Defendants filed for protection against discovery on First Amendment and Cal. reporters’ privilege claims, saying they had received information from one or more confidential sources, and declaring a subpoena against Nfox violated the Stored Communications Act (SCA). In issuing the Nfox subpoena, the trial cited the confidential nature of much Apple material posted at PowerPage. Even if the defendants were journalists, they seemed to have committed a crime and didn’t show the disclosure addressed any legitimate “public interest,” despite the existence of an “interested public” composed of Apple fans, the court said.

The appeals court belittled Apple’s reading of the SCA property-rights exception for providers served with subpoenas. Apple’s argument that unless Nfox obeyed the subpoena would suffer economic harm without obeying the subpoena is “circular reasoning,” the court said, noting that Apple accused other defendants of the same: “Petitioners’ argument is sound, while Apple’s is not.” Apple gave no evidence that Congress didn’t mean to “preempt” civil discovery subpoenas in the SCA, the court said: “Here there is no pertinent ambiguity in the language of the statute. We should… stand aside and let the representative branch of government do its job.”

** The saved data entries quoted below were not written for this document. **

Simulation summary

| Compound | Space group | Case | Theory | Remark | Result | experiment |
|---|---|---|---|---|---|---|
| Y₂Ge₂O₇ | C2/m | - | GGA-PBE | - | theoretical Eg (direct) 4.156 eV | - |
| Sr2SnTiO6 | Pmm2 | - | SevenNet-l3i5 (machine-learned potential) | - | softest optical mode frequency at q = 0 (negative if unstable) -141.0 1/cm | - |
| MnVP₂ (manganese vanadium phosphide) | P3̄m1 | - | MACE-MPA-0 (machine-learned potential) | without LO-TO splitting | highest Γ-point phonon frequency 393 1/cm | - |
| HfTi₂Nb₃N₆ (hafnium titanium niobium nitride) | C2/m | - | SevenNet-0 (machine-learned potential) | - | volume 10.7 Å^3/atom | - |
| Pb2ZrTiO6 | I4/m | - | GGA-PBEsol | - | direction-averaged hole mass mh (harmonic mean) 0.660 m_e | - |
| Cd2AlIn3O8 | R-3m | - | LDA | - | effective mass of electrons 0.16 m_e | - |
| Ta3NbO10 | Pm | +1% uniaxial strain along [001] | HSE06@PBE | - | theoretical Eg (direct) 4.346 eV | - |
| PtAgCuIn intermetallic | Pmmm | - | LAK | - | electronic density of states near the Fermi level (within about 0.2 eV) 0.336 states/eV per atom; mean carrier speed at the Fermi energy 8.815 10⁵ m/s | - |
| K3NaCr2O8 | P-3m1 | +1% uniaxial strain along [0001] | GGA-PBEsol | doubtful | effective mass of electrons 4.87 m_e | - |
| Ba₂IrO₄ (barium iridium oxide) | I4/mmm | - | WC | - | theoretical Eg 0.00 eV | Ba2IrO4 (I4/mmm): band gap 0.11 eV (film, 295 K, optical absorption edge) |
| IrMoNi₂Si₄ (iridium molybdenum nickel silicide) | Pm | in the IrCoNi₂Si₄ lattice | GGA-PBEsol | - | electronic density of states near the Fermi level (within about 0.2 eV) 0.480 states/eV per atom | - |
| ordered Sn₀.₅Ge₀.₅O₂ | Cmmm | -3% axial strain in the [001] direction | PET-MAD-S 1.6 (machine-learned potential) | - | strain energy 11.28 meV atom⁻¹; longitudinal stress in uniaxial tension (+) or compression (−) -11.54 GPa | - |
| Ba₂ZrSnO₆ (barium zirconium tin oxide) | Fm3̄m | strained +2.4% in shear between [001] and [110] | GGA-PBEsol | - | theoretical Eg (direct) 4.200 eV | unstrained BaZr0.5Sn0.5O3 (alloy, Pm-3m): band gap 4.2 eV (UV-vis diffuse reflectance at room temperature) |
| In₂GaN₃ (indium gallium nitride) | P3m1 | strained +4.5% in shear between [11̄00] and [0001] | LDA | - | mean nearest-neighbour distance 2.025 Å; smallest first-neighbour distance of indium 2.097 Å; longest In–X distance (X = first-shell neighbor) 2.158 Å | - |
| Cu2O | Pn-3m | - | GW (G0W0@PBE) | - | theoretical Eg 1.33 eV | band gap 2.1 eV (cuprite) |
| NaCl (sodium chloride) | - | -1.5% axial strain in the [111] direction | GGA-PBEsol | without LO-TO splitting | highest Γ-point phonon frequency 174 1/cm | NaCl (Fm-3m): highest zone-centre phonon 164 cm⁻¹ (film, far-infrared transmission) |
| cubic perovskite CsCdF₃ | Pm3̄m | - | GGA-PBEsol | - | volume 17.7 Å^3/atom | - |
| Hf₃ScTi₄Si₈ (hafnium scandium titanium silicide) | Pm | +2.4% (001) biaxial strain | GGA-PBEsol | - | length of lattice vector a 6.879 Å; cell parameter along the b axis 3.757 Å; unit-cell edge length c 10.06 Å; mass density 6.364 g cm⁻³; mean nearest-neighbour distance 2.536 Å; smallest first-neighbour distance of hafnium 2.659 Å | - |
| ZnSnO₃ (zinc tin oxide) | R3̄ | in the ZnGeO₃ lattice | rigid-ion Morse (force field) | - | VRH shear modulus G 108.5 GPa; Hill-averaged Young's modulus 292.9 GPa; single-crystal elastic constant C11 477.7 GPa; single-crystal elastic constant C12 280.8 GPa; single-crystal elastic constant C13 244.3 GPa; single-crystal elastic constant C33 439.7 GPa | - |
| SnWSe4 | P2/m | - | rev-vdW-DF2 | - | volume 24.0 Å^3/atom | - |
| CoAl2 | P-3m1 | spins ferromagnetic | GGA-PBE | - | volume 13.7 Å^3/atom | - |
| BaSn₂P₂ (barium tin phosphide) | I4/mmm | - | PW91 | - | electronic density of states near the Fermi level (within about 0.2 eV) 0.455 states/eV per atom | - |
| MnNiC₂O₆ | R3̄ | - | GGA-PBEsol | - | mass density 4.151 g cm⁻³; mean nearest-neighbour distance 1.454 Å; length of lattice vector a 4.652 Å; unit-cell edge length c 14.96 Å; Ni-site bond length averaged over the 6 nearest neighbours 2.060 Å | - |
| NbWO4 | Cmmm | - | GGA-PBE | - | electronic density of states near the Fermi level (within about 0.2 eV) 0.495 states/eV per atom | - |
| In₂PI | R3̄m | at a pressure of 4.5 GPa | LAK | - | electronic density of states near the Fermi level (within about 0.2 eV) 0.417 states/eV per atom; mean carrier speed at the Fermi energy 7.136 10⁵ m/s | - |
| CaY intermetallic | Pm3̄m | -2% axial strain in the [110] direction | PET-MAD-S 1.6 (machine-learned potential) | without LO-TO splitting | highest Γ-point phonon frequency 178 1/cm | - |
| Ba₂ZrTiO₆ (barium zirconium titanium oxide) | P4mm | +1.5% (001) biaxial strain | B3LYP | - | theoretical Eg (direct) 4.286 eV | - |
| TaNbP2 | P3m1 | - | GGA-PBE | - | mass density 8.429 g cm⁻³; mean nearest-neighbour distance 2.490 Å; length of lattice vector a 3.596 Å; unit-cell edge length c 17.72 Å; P-site bond length averaged over the 6 nearest neighbours 2.552 Å | - |
| Ti₂InN MAX phase | - | - | LDA | - | volume 13.6 Å^3/atom | - |
| FeSbO₄ | Cmmm | -1.2% axial strain in the [010] direction | r²SCAN | - | longest Sb–X distance (X = first-shell neighbor) 2.009 Å; mean transverse strain ε_trans 0.184 % | - |
| Li2Pb | Fd-3m | - | GGA-PBE | - | enthalpy of formation -0.15 eV per atom | - |
| AgCu₂Al intermetallic | R3̄m | at a pressure of 16 GPa | r²SCAN | - | electronic density of states near the Fermi level (within about 0.2 eV) 0.247 states/eV per atom | - |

DFT results

Sr2Pd3AlSi4 (C222, No. 21)
functional: HISS
N(E) within ~0.4 eV of EF: 0.290 states/eV per atom

Mg3Y3Ir2Au (P-62m, No. 189)
functional: DFT (r2SCAN)
average volume per atom: 21.0 A^3/atom

WIr3, (100) film, about 9 Å thick ({0001} on the underlying hexagonal axes), with Rh for the outermost Ir
functional: hybrid DFT (HSE06)
WF: 5.14 eV

NaAlP2Se6, neutral antisite aluminum on the sodium sublattice (AlNa) in a sheet, supercell of 40 atoms
functional: WC
E_vac − E_VBM: 4.20 eV

Zr4Pt2NiPd (Pm, No. 6)
functional: DFT (PBEsol)
average volume per atom: 18.1 A^3/atom

Sn2STe (Pmc21), (010) surface, 4.6 Å film
functional: DFT (PBEsol)
electron affinity: 4.01 eV

CrRu2Zn(110) (P4/mmm, No. 123), 6.1 Å thick layer
functional: DFT (r2SCAN)
mean distance to the closest neighbouring atom: 2.454 Å
film thickness (nucleus to nucleus): 4.705 Å
min. internuclear distance: 2.357 Å

YCu4 (Fmmm, No. 69)
functional: DFT (PBEsol)
N(E) within ~0.4 eV of EF: 0.453 states/eV per atom

La3CuGeS7 (P63, No. 173), bismuth-on-sulfur substitution (BiS) (site 2 of 3), 1/14 substitution
functional: DFT (PBEsol)
remark: doubtful
total spin moment ms of the cell: 0.498 Bohr magnetons
highest spin magnetic moment among all atomic sites: 0.098 Bohr magnetons

Nb3Ir (Pm-3n, No. 223), lutetium-on-niobium substitution (LuNb), 1/24 substitution
functional: DFT (r2SCAN)
length of lattice vector a: 5.164 Å
average distance from the dopant site to its 14 nearest neighbors: 3.033 Å
per-atom volume change ΔV/V0: 0.811 %

Mg3YPd4 (P4/mmm, No. 123), zirconium-on-yttrium substitution (ZrY), 1/4 substitution
functional: MACE-MPA-0 (machine-learned potential)
energy of substitution: 0.46 eV

Au3Sn2Sb2 (C2/m, No. 12)
functional: hybrid DFT (HSE06)
N(E) within ~0.4 eV of EF: 0.357 states/eV per atom

Ca3Mg2In2, (001) slab, thickness t ≈ 10 Å (ordered-cell indices), Ba substitution at the outermost Ca sites
functional: HSEsol
N(E) within ~0.2 eV of EF: 0.538 states/eV per atom

Mg3Y3AuCu2(10-10) (P-62m, No. 189), 19.2 Å thick layer
functional: HSE12
computed band-gap energy: 0.00 eV

Pd8AuSn6(0001) (R-3, No. 148), 10.9 Å thick layer
functional: DFT (r2SCAN)
remark: doubtful: it includes the strain energy of another functional's geometry
specific surface energy: 0.66 J/m^2

LiBa2AgP2 (P-6m2, No. 187), cadmium-on-lithium substitution (CdLi), 1/4 substitution
functional: DFT (r2SCAN)
length of lattice vector a: 4.489 Å
c-axis length: 9.003 Å
average distance from the dopant site to its 3 nearest neighbors: 2.631 Å
per-atom volume change ΔV/V0: 1.067 %

Hf2ZrCN2(001) (Immm, No. 71), 9.7 Å thick layer
functional: DFT (PBEsol)
specific surface energy: 2.94 J/m^2

NbRh (P4/mmm), Na substituting for Rh, 1 in 16
functional: DFT (PBEsol)
N(E) within ~0.4 eV of EF: 0.822 states/eV per atom

HfGe2 (P6222, No. 180)
functional: PET-OMAD-S (machine-learned potential)
heat of formation: -0.53 eV/atom

AlY(110) (Pm-3m, No. 221), 12.6 Å thick layer
functional: DFT (r2SCAN)
WF: 3.51 eV

ordered Ti3In0.5Ga0.5O (Amm2, No. 38)
functional: MACE-MPA-0 (machine-learned potential)
Hill-averaged shear modulus GH: 65.13 GPa
Hill Young's modulus EH: 170.2 GPa
maximum zone-centre phonon frequency ω_max of the modelled cell: 437.8 1/cm
alloy formation enthalpy from the Cmcm parent compounds Ti3GaO and Ti3InO: 7.012 meV/atom
Hill-averaged Poisson ratio: 0.307
longitudinal sound velocity vl (polycrystalline): 6.296 km/s

Zr6NO2 (Pnnm, No. 58), neutral nitrogen self-interstitial (N_i), supercell of 36 atoms
functional: hybrid DFT (HSE06)
N(E) within ~0.4 eV of EF: 0.357 states/eV per atom

Mg9In2Al (P4/mmm), Ca substituting for Mg (site 1 of 4), 1 in 36
functional: SOGGA
N(E) within ~0.4 eV of EF: 0.416 states/eV per atom

MgV4AlC2 (P-6m2, No. 187), germanium-on-aluminum substitution (Ge_Al), 1/4 substitution
functional: DFT (r2SCAN)
N(E) within ~0.4 eV of EF: 0.633 states/eV per atom

Y2NiSi2, (001) slab, thickness t ≈ 9 Å (ordered-cell indices), Lu substitution at the outermost Y sites
functional: DFT (PBEsol)
mean distance to the closest neighbouring atom: 2.560 Å
geometric thickness (center to center of the outermost atoms): 6.749 Å
nearest-neighbour distance from a substitution site to the rest of the slab: 2.835 Å

NaY2AgSe4 (P2/m, No. 10), neutral sodium-site vacancy (VNa), 32-atom host supercell, chemical potentials taken from the elemental phases
functional: DFT (LDA)
remark: doubtful: it includes the strain energy of another functional's geometry
formation enthalpy: 2.96 eV

La2RuFeSi4(010) (Amm2, No. 38), 10.5 Å thick layer
functional: DFT (PBEsol)
N(E) within ~0.2 eV of EF: 0.722 states/eV per atom
spin polarization around the Fermi energy: -18.37 %
highest spin magnetic moment among all atomic sites: 1.418 Bohr magnetons

TlSe-type In0.5Ga0.5Se(100), 4.0 Å thick layer
functional: DFT (PBEsol)
electron affinity: 5.22 eV

B1 InN
functional: DFT (PBEsol)
Hill-averaged Poisson ratio: 0.255
longitudinal sound velocity vl (polycrystalline): 6.119 km/s
aggregate shear-wave velocity VS: 3.507 km/s
Debye temperature from elastic constants: 498.9 K
experiment: InN (wurtzite, P63mc): Debye temperature = 660 K (calorimetric, calorimetry)

WMnFeAl (F-43m, No. 216)
functional: DFT (PBEsol)
heat of formation: -0.29 eV/atom

Fr3CuAg2Sb2 (C2/m, No. 12)
functional: N12
heat of formation: -0.16 eV/atom

SrZn2 (P6/mmm, No. 191), silver-on-zinc substitution (AgZn), 1/24 substitution
functional: r2SCAN+rVV10
energy of substitution: -0.01 eV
formula, space group, case, method, remark, result, measured
Mg2Cd3STe4, Cm, -2.4% uniaxial strain along [010], LDA, doubtful, harmonic mean of the directional hole effective masses 0.521 m0, -
WMoO4, P-3m1, -, LDA (VWN), -, harmonic mean of the directional hole effective masses 0.510 m0, -
defect chalcopyrite cadmium gallium telluride, -, -, HSE06@PBE, -, calculated energy band gap 1.66 eV, -
wurtzite SiGe, -, -, GFN1-xTB (tight binding), -, average volume per atom 23.2 Å3/atom, -
SnPb₅Si₂, P3m1, -, PET-OMat-S (machine-learned potential), without LO-TO splitting, maximum zone-center phonon frequency (no LO-TO splitting) 405 1/cm, -
CsSrCl₃ (cesium strontium chloride), Cm, -0.75% uniaxial strain along [100], PBEsol, -, unit-cell parameter a 7.898 Å; unit-cell parameter b 7.981 Å; unit-cell parameter c 5.640 Å; crystal density 3.054 g/cm³; mean NN distance 2.980 Å; average Poisson strain 0.280 %, -
ZrPtSi₄, Amm2, at 3 GPa, PBEsol, -, unit-cell parameter a 4.115 Å; unit-cell parameter b 3.529 Å; unit-cell parameter c 12.31 Å; crystal density 7.406 g/cm³; mean NN distance 2.603 Å; minimum distance from Zr to its nearest neighbors 2.758 Å, -
fluorite-type platinum dialuminide, -, -, r2SCAN, -, D(E) averaged from about 0.2 eV below to about 0.2 eV above EF 0.376 states/eV per atom; average vF 10.41 10⁵ m/s; Voigt–Reuss–Hill shear modulus 44.61 GPa; aggregate Young's modulus Y (VRH) 121.2 GPa; c11 192.8 GPa; c12 118.3 GPa, -
ZrS₂ (zirconium disulphide), I4₁/amd, -, rSCAN, -, "calculated direct gap Eg,dir 1.195 eV", -
Mg₂Cd₂Zn₃S₇, R3m, -, SevenNet-0+D3(BJ) (machine-learned potential), -, bulk modulus B0 64 GPa, -
PtPb₄, Ccce, -, LDA, -, average volume per atom 26.0 Å3/atom, PtPb4 (P4/nbm): volume = 26.55 Å³/atom (diffraction)
rock-salt SnSb, Fm-3m, -, PBE, -, bulk modulus B0 52 GPa, -
Hf₂WSiO₈, I-4m2, -, r2SCAN, -, "crystal density 8.244 g/cm³; mean NN distance 1.818 Å; unit-cell parameter a 6.637 Å; unit-cell parameter c 6.374 Å; ⟨dNN⟩ (W site, 4-fold coordination) 1.872 Å", -
zinc-blende GaN, F-43m, -, LDA, -, "Voigt-Reuss-Hill Poisson ratio ν_VRH 0.268; empirical-model Hv 16.77 GPa; speed of sound (longitudinal, polycrystalline) 7.473 km s⁻¹; transverse sound velocity vt of the polycrystalline aggregate 4.209 km s⁻¹; θD from elastic constants 625.1 K", "Knoop hardness = 1830 kgf/mm² (zincblende); GaN (P63mc): Poisson's ratio = 0.183 (298 K), longitudinal speed of sound = 7.799 km/s (single crystal, average of measured single-crystal elastic constants), transverse speed of sound = 4.444 km/s (single crystal, average of measured single-crystal elastic constants); GaN (wurtzite, P63mc): Debye temperature = 600 K"
Ge2SSe, R-3m, -, PBEsol, -, "crystal density 5.256 g/cm³; mean NN distance 2.706 Å; unit-cell parameter a 3.856 Å; unit-cell parameter c 18.86 Å; ⟨dNN⟩ (Ge site, 6-fold coordination) 2.726 Å", -
Ge5Si3, P3m1, +1% uniaxial strain along [11-20], PW91, -, "strain energy per atom 0.931 meV/atom; σ (uniaxial, tension positive) 1.321 GPa", -
In2AlP2As, P3m1, -, r2SCAN, -, "crystal density 4.405 g/cm³; mean NN distance 2.477 Å; unit-cell parameter a 4.114 Å; unit-cell parameter c 10.12 Å; ⟨dNN⟩ (Al site, 4-fold coordination) 2.442 Å", -
AlInN₂, R-3m, -, PET-OMat-S (machine-learned potential), -, Voigt–Reuss–Hill shear modulus 118.4 GPa; aggregate Young's modulus Y (VRH) 293.8 GPa; c11 374.4 GPa; c12 126.2 GPa; c13 69.47 GPa; c33 422.2 GPa, -
hcp lanthanum metal, -, +1.2% uniaxial strain along [11-20], BLYP, -, "D(E) averaged from about 0.2 eV below to about 0.2 eV above EF 2.280 states/eV per atom; average vF 2.934 10⁵ m/s; strain energy per atom 0.645 meV/atom; σ (uniaxial, tension positive) 0.388 GPa", -
ScGa₂AlO₆, R3, +0.5% uniaxial strain along [11-20], MACE-MPA-0 (machine-learned potential), -, "strain energy per atom 0.194 meV/atom; σ (uniaxial, tension positive) 1.231 GPa", -
InGaN₂, P3m1, -, SevenNet-l3i5 (machine-learned potential), -, average volume per atom 13.9 Å3/atom, -
HfTi₇N₈, P2/m, -, PET-OMAD-S (machine-learned potential), -, formation energy from the elements -1.95 eV/atom, -
KLaHf₂O₆, I-42m, -, r2SCAN, -, unit-cell parameter a 5.718 Å; unit-cell parameter c 8.339 Å; crystal density 7.686 g/cm³; mean NN distance 2.187 Å, -
LiAu₂, P-3m1, +3.6% biaxial strain in the (0001) plane, SevenNet-l3i5 (machine-learned potential), -, average volume per atom 17.5 Å3/atom, -
Hf₄VCN₄, R3m, -, SevenNet-l3i5 (machine-learned potential), -, Voigt–Reuss–Hill shear modulus 107.6 GPa; aggregate Young's modulus Y (VRH) 282.4 GPa; c11 395.7 GPa; c12 193.6 GPa; c13 179.5 GPa; c33 366.1 GPa, -
Mo₄SeTe₇, P3m1, -, HSE06@PBE, -, calculated energy band gap 0.89 eV, -
C40 CrSi2, P6222, +1% uniaxial strain along [0001], PBEsol, -, unit-cell parameter a 4.357 Å; unit-cell parameter c 6.379 Å; crystal density 5.137 g/cm³; mean NN distance 2.470 Å; minimum distance from Cr to its nearest neighbors 2.471 Å; d_max from Cr to its first coordination shell 2.518 Å, "unstrained CrSi2 (P6222): a = 4.431, c = 6.364 Å (single crystal, XRD), density = 4.94 g/cm³"
ReSeS (rhenium selenide sulfide), -, two-dimensional crystal, r2SCAN, doubtful: it includes the strain energy of another functional's geometry, formation energy from the elements -0.26 eV/atom, -
HfCr, P-6m2, -, PBEsol, -, "crystal density 11.15 g/cm³; mean NN distance 2.775 Å; unit-cell parameter a 3.036 Å; unit-cell parameter c 4.302 Å; ⟨dNN⟩ (Cr site, 12-fold coordination) 2.905 Å", -
Ni₄CdGe, P-6m2, -, PBEsol, -, formation energy from the elements -0.06 eV/atom, -
wurtzite gallium monophosphide, -, -1% biaxial strain in the (0001) plane, TASK, -, average electron effective mass 0.34 m0, "unstrained GaP (zincblende, F-43m): electron mass = 0.35 m_e"
zircon-type scandium(III) phosphate, -, +2% biaxial strain in the (001) plane, MACE-MPA-0 (machine-learned potential), -, average volume per atom 11.2 Å3/atom, unstrained ScPO4 (I41/amd): volume = 10.50 Å³/atom (diffraction)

It’s clear Asteroid’s development was “news,” the appeals court said, responding to Apple’s claim that the defendants’ websites didn’t practice “legitimate journalism.” The Cal. shield law protects “news,” without saying what “legitimate” might mean, the court said. The verbatim publication of some Apple information verbatim is irrelevant, more so now that cheap technology can republish information verbatim, unlike in the days of “pre-digital technology,” the court said. It’s actually preferable for readers to have a “top-level summary with the ability to ‘drill down’ to source materials” through links, the court added.